Evaluating synthetic data

Last updated: Aug 22, 2024

The effectiveness of synthetic data hinges on its quality, which necessitates the development and utilization of appropriate metrics for evaluation. In this regard, synthetic data metrics play a crucial role in assessing the fidelity, diversity, and utility of generated data.

In the realm of data science and machine learning, the availability of high-quality data is paramount for building accurate and robust models. However, in many real-world scenarios, obtaining sufficient and diverse data can be a challenging task due to various constraints such as privacy concerns, data scarcity, or expensive data acquisition processes. To address these challenges, the concept of synthetic data generation has gained traction, offering a promising solution to augment or replace real-world data with artificially generated data.

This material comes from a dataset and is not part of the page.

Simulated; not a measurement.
{"what": "the W 4f and Se 3d XPS lines at a defect", "defect": "a vacancy of Se", "place": "1.6 Å into the monolayer WSe₂ from interface 1, monolayer WSe₂ under amorphous HfO₂", "stack": "amorphous HfO₂ on monolayer WSe₂", "model": "The clean cell has 210 atoms and is 13.2 × 11.4 Å in the plane. It repeats 6 Å of monolayer WSe₂ and 14 Å of amorphous HfO₂, with no vacuum. The periodic stack alternates unstrained monolayer WSe₂ with amorphous HfO₂, whose outermost O atoms are 12 Å apart, across van der Waals gaps. Two Se atoms have weak bonds, of 3.2 and 3.3 Å, to exposed Hf. The oxide's faces have 2.7 hydroxyl groups per nm². The oxide was melted and quenched alone, between flat walls, on the learned potential NEP89, and then annealed on the learned potential PET-MAD, while a restraint kept the film from polarising along the normal. This one was chosen from 8 that r²SCAN+rVV10 relaxed, by their energies, gaps, built-in fields and odd coordinations. r²SCAN+rVV10 aged it by keeping whichever of 126 local disturbances lowered it, and relaxed its atoms and its period. It is one model of many possible local structures.", "method": "XPS binding energies by ΔSCF in VASP 6.6.1, with plane waves to 420 eV and PAW potentials, in the screened hybrid HSE06, the meta-GGA r²SCAN and the GGA PBEsol, each self-consistent. A binding energy is the total energy with one core electron taken from one atom, less the ground state's, with the atoms held. The valence electrons relax about the hole. The hole is spherical and has no spin, and the other core electrons are frozen, so there are no multiplets, spin–orbit splittings, satellites or widths. The structures were relaxed beforehand in our DFT code's HSE06 with D3(BJ). The runs have the one k-point (¼, ¼, ¼). The electron leaves the cell, and the hole's periodic images are removed by this study's own solution of Komsa and Pasquarello's model, with the layers' calculated optical permittivities. That leaves a lone hole at its nearest interface, with the thick layer on each side going on for ever, and with any layer of under 8.5 Å between them as it is. No layer has free carriers. That model has 0.9 Å of vacuum on each side of the monolayer, which best fitted the calculated potential about holes in such stacks. The defect has the lowest form that a search found near its site, from starts that were built by rule or proposed by learned potentials. It's named as it was built, and its bonds show what it became. Only a few of the added and near atoms have a hole. Most near ones were picked for a bond to an added atom or for the largest change of their potential in our DFT code, so they aren't typical. Each charge has the spin that a search for lower electronic states found in our DFT code, and keeps it with the hole. Of the charges that stayed at the defect, those given are up to three that HSE06 has lowest as the Fermi level crosses the gap of monolayer WSe₂, with the one at its top, and the neutral one of a bare O vacancy. None past ±4 was tried. The defect's own images are removed by that model too, with static permittivities, and its cell is lined up with the clean stack at the far atoms. The PAW files are H, Hf_sv_GW, O, Se_GW and W_sv_GW. VASP's warning from BRMIX comes once, as a charged cell's run starts from neutral atoms' densities, and is harmless there. Where mixing didn't settle, a run went on by direct minimisation, and any error from FEXCP is that first try's.", "known_errors": "Against measurements, this study's HSE06 values (r²SCAN's at metals) were off on average by 0.33 eV (27.8%) in 50 shifts of atoms at interfaces or defects (with the right sign in 46 of the 46 of 0.3 eV or more), 0.35 eV (12.6%) in 17 shifts between layers (with the right sign in 17 of the 17 of 0.3 eV or more) and 0.40 eV (40% of a typical shift of 1 eV) in 35 lines counted from another element's or from a metal's Fermi level. Our marks are 25% with nine right signs in ten for each of the first two groups, and 0.5 eV for the third. By those, the first misses. Without GeO₂'s values, whose miss led us to change Ge's PAW file, the first group was 0.30 eV (25.6%) off, and the first misses. 60 more measured values have no calculated one, and some of those are still to come. A measured peak's assignment to a bonding is itself often inferred, and some were measured on another shell, as Ga's and Ge's 3d. Of the shifts in the first two groups, W's 3 were 0.09 eV (25%) off, too small. As a test of the frozen core, HSE06's shifts between gas molecules were set against all-electron ΔSCF in PySCF: W 4f was, in one shift, 0.20 eV (5%) too large; Se 3d was, in one shift, 0.06 eV (2%) too small. In r²SCAN, a cell of twice the area moved six shifts in three clean stacks by up to 0.04 eV (4% of a shift of 1 eV), and a 4 × 4 mesh of k-points by up to 0.01. A shift between two layers includes this model's interface dipole. Its error can only be judged from the band offsets, which have the functional's own error too. Over this study's defects the size checks average 0.02, 0.03 and 0.07 eV at charges 0, ±1 and ±2 (about 9, 3 and 6% of the initial-state changes), though far-reaching forms have none. At ±3 and ±4, where few have one, the correction for the defect's images averages 0.4 eV (25%). Where r²SCAN's hole drew electrons, HSE06's line was 0.08 eV off in one test (about 5% of such a change).", "notes": ["An unpaired electron splits the lines of the atoms that it lies on, and the values are of the mean."], "conventions": "A shift is positive where the binding energy is higher, and counts from a layer's mean line in the clean stack: W 4f and Se 3d from that of the monolayer WSe₂. A mean line is that of the layer's regular inner atoms, with their mean initial state and the mean screening of up to three of them. A shift's initial-state part is that of the core's Kohn–Sham level in the ground state, and its final-state part is the rest, which comes from how the hole is screened. Each binding energy is calculated as a difference from the same line in a gas, and put on an absolute scale by the measured W 4f₇/₂ at 37.92 eV in W(CO)₆ (as given in Chen, Lawrence Berkeley Laboratory preprint LBL-11443, 1980). A shift uses no measured value. The valence edge of monolayer WSe₂ is the lone sheet's, at the layer's middle in the clean stack, in each functional's own bands, and a crystal's includes spin–orbit coupling. Its distance from this cell's last filled level is our DFT code's, with r²SCAN's for PBEsol. A measurement from the Fermi level is higher by that level's height over the edge. An IAO charge is an atom's charge in our DFT code's intrinsic atomic orbitals, in HSE06, without the hole. Atoms keep their numbers in the clean stack. A depth counts from the plane that divides two layers, which an interface's own atoms can lie on either side of. Interface 1 is monolayer WSe₂ under amorphous HfO₂. Interface 2 is monolayer WSe₂ over amorphous HfO₂. Added atoms follow the last. A change is an atom's binding energy with the defect, less its own in the clean stack. Places in Å count from the defect's centre, with z across the layers.", "mean_lines_of_the_clean_stack": [{"line": "W 4f", "layer": "monolayer WSe₂", "inner_atoms": 16, "of_which_a_hole_counts_in_the_mean": 1, "shift_eV": "the zero", "W 4f₇/₂ binding energy from the valence edge of monolayer WSe₂, eV": {"HSE06": 31.66, "r²SCAN": 31.52, "PBEsol": 31.54}, "standard_deviation_of_their_initial_state_shifts_in_PBEsol_eV": 0.06, "slope_of_the_layer's_initial_state_shifts_along_z_in_PBEsol_eV_per_nm": 0.05, "part of the line that is screening by the other layers, in the continuum model, eV": 0.11}, {"line": "Se 3d", "layer": "monolayer WSe₂", "inner_atoms": 30, "of_which_a_hole_counts_in_the_mean": 1, "shift_eV": "the zero", "Se 3d binding energy from the valence edge of monolayer WSe₂, less that of gaseous H₂Se from the vacuum, eV": {"HSE06": -8.44, "r²SCAN": -8.36, "PBEsol": -8.11}, "standard_deviation_of_their_initial_state_shifts_in_PBEsol_eV": 0.1, "slope_of_the_layer's_initial_state_shifts_along_z_in_PBEsol_eV_per_nm": 0.05, "part of the line that is screening by the other layers, in the continuum model, eV": 0.13}], "the_same_atoms_in_the_clean_stack": [{"atom": "W17", "place": "3.2 Å into the monolayer WSe₂ from interface 2", "bonds_angstrom": {"Se40": 2.516, "Se18": 2.517, "Se8": 2.521, "Se39": 2.522, "Se19": 2.523, "Se7": 2.534}, "iao_charge": 0.31, "W 4f shift, eV": {"HSE06": 0.09, "r²SCAN": 0.09, "PBEsol": 0.08}, "parts_of_PBEsol's_shift_eV": {"initial_state": 0.09, "final_state": -0.01}}, {"atom": "Se21", "place": "1.6 Å into the monolayer WSe₂ from interface 1", "bonds_angstrom": {"W32": 2.509, "W35": 2.511, "W20": 2.512}, "bond_angles_degrees": [82, 82, 83], "iao_charge": -0.11, "Se 3d shift, eV": {"HSE06": -0.01, "r²SCAN": -0.01, "PBEsol": -0.01}, "parts_of_PBEsol's_shift_eV": {"initial_state": 0.0, "final_state": -0.01}}], "with_the_defect": [{"charge": "0", "net_spin_moment_mu_B": 0, "Fermi levels at which our DFT code's HSE06 has it lowest of the charges that stayed at the defect, in eV over the valence edge of monolayer WSe₂ where that layer comes nearest, in a gap of 1.75 eV": [0.0, 1.12], "place": "1.6 Å into the monolayer WSe₂ from interface 1", "broken_bonds_angstrom": {"Hf54–O148": 2.9, "Hf65–O178": 2.98}, "atoms_with_a_hole": [{"atom": "W17", "which": "2.5 Å from the defect's centre", "place": "3.1 Å into the monolayer WSe₂ from interface 2", "bonds_angstrom": {"Se8": 2.486, "Se40": 2.505, "Se19": 2.519, "Se18": 2.525, "Se39": 2.53, "W20": 3.091, "W6": 3.11}, "iao_charge": 0.28, "W 4f shift, eV": {"HSE06": 0.1, "r²SCAN": 0.08, "PBEsol": 0.07}, "parts_of_PBEsol's_shift_eV": {"initial_state": 0.13, "final_state": -0.06}, "change_eV": {"HSE06": 0.01, "r²SCAN": -0.01, "PBEsol": -0.01}, "parts_of_PBEsol's_change_eV": {"initial_state": 0.03, "final_state": -0.04}}, {"atom": "Se21", "which": "3.1 Å from the defect's centre", "place": "1.7 Å into the monolayer WSe₂ from interface 1", "bonds_angstrom": {"W32": 2.491, "W20": 2.517, "W35": 2.539}, "bond_angles_degrees": [82, 82, 84], "iao_charge": -0.12, "Se 3d shift, eV": {"HSE06": -0.03, "r²SCAN": -0.03, "PBEsol": -0.04}, "parts_of_PBEsol's_shift_eV": {"initial_state": 0.0,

Synthetic Data Generator uses quality, privacy, and utility metrics to help you evaluate your synthetic data.

How to evaluate your synthetic data

To evaluate your synthetic data, you can connect your Evaluate node between an Import node and a Generate node. How to connect to evaluate your synthetic data

You can also connect your Evaluate node between two Import nodes or between two Generate nodes.

After you have connected your Evaluate node, then click the Edit button. How to edit your Evaluate node

Evaluate node options

The following subtopics explain how to choose the options for evaluating your synthetic data.

Important: Duplicate records can occur in synthetic data. You can choose the option Remove duplicate records, which will remove duplicate records if they exceed 5 per cent of the dataset, keeping only the first occurrence.

Important: If you have not connected the nodes properly, then you will get the error: Baseline input is required

Quality metrics

Fidelity score

Aggregates multiple metrics that reflect the similarity between real data and synthetic data of distributions for individual columns, along with similarity of correlations for all pairs of columns.

Data distinguishability

Captures the ability for a binary classifier to separate real data from synthetic data. The harder to train such a classifier, the better the quality of the synthetic data with respect to its ability to reflect statistical properties of the real data.

Privacy metrics

Leakage score

Measures the fraction of rows in the synthetic data that are identical to some rows in the real data.

Proximity score

Computed from the distance between points in the synthetic data and the real data. The smaller this distance, the easier it is to isolate some rows from the real data, which increases privacy risk.

Utility metrics

Predictive utility

Measures the usefulness of the synthetic data for predictive downstream tasks. It evaluates the performance of predictive models trained from the synthetic data to accurately predict a selected target using real data as test data.

Assessment level

Simple assessment

In simple assessment mode, metrics are run on one single ML (machine learning) model.

Full assessment

In full assessment mode, metrics are evaluated and averaged against multiple ML (machine learning) models whenever possible.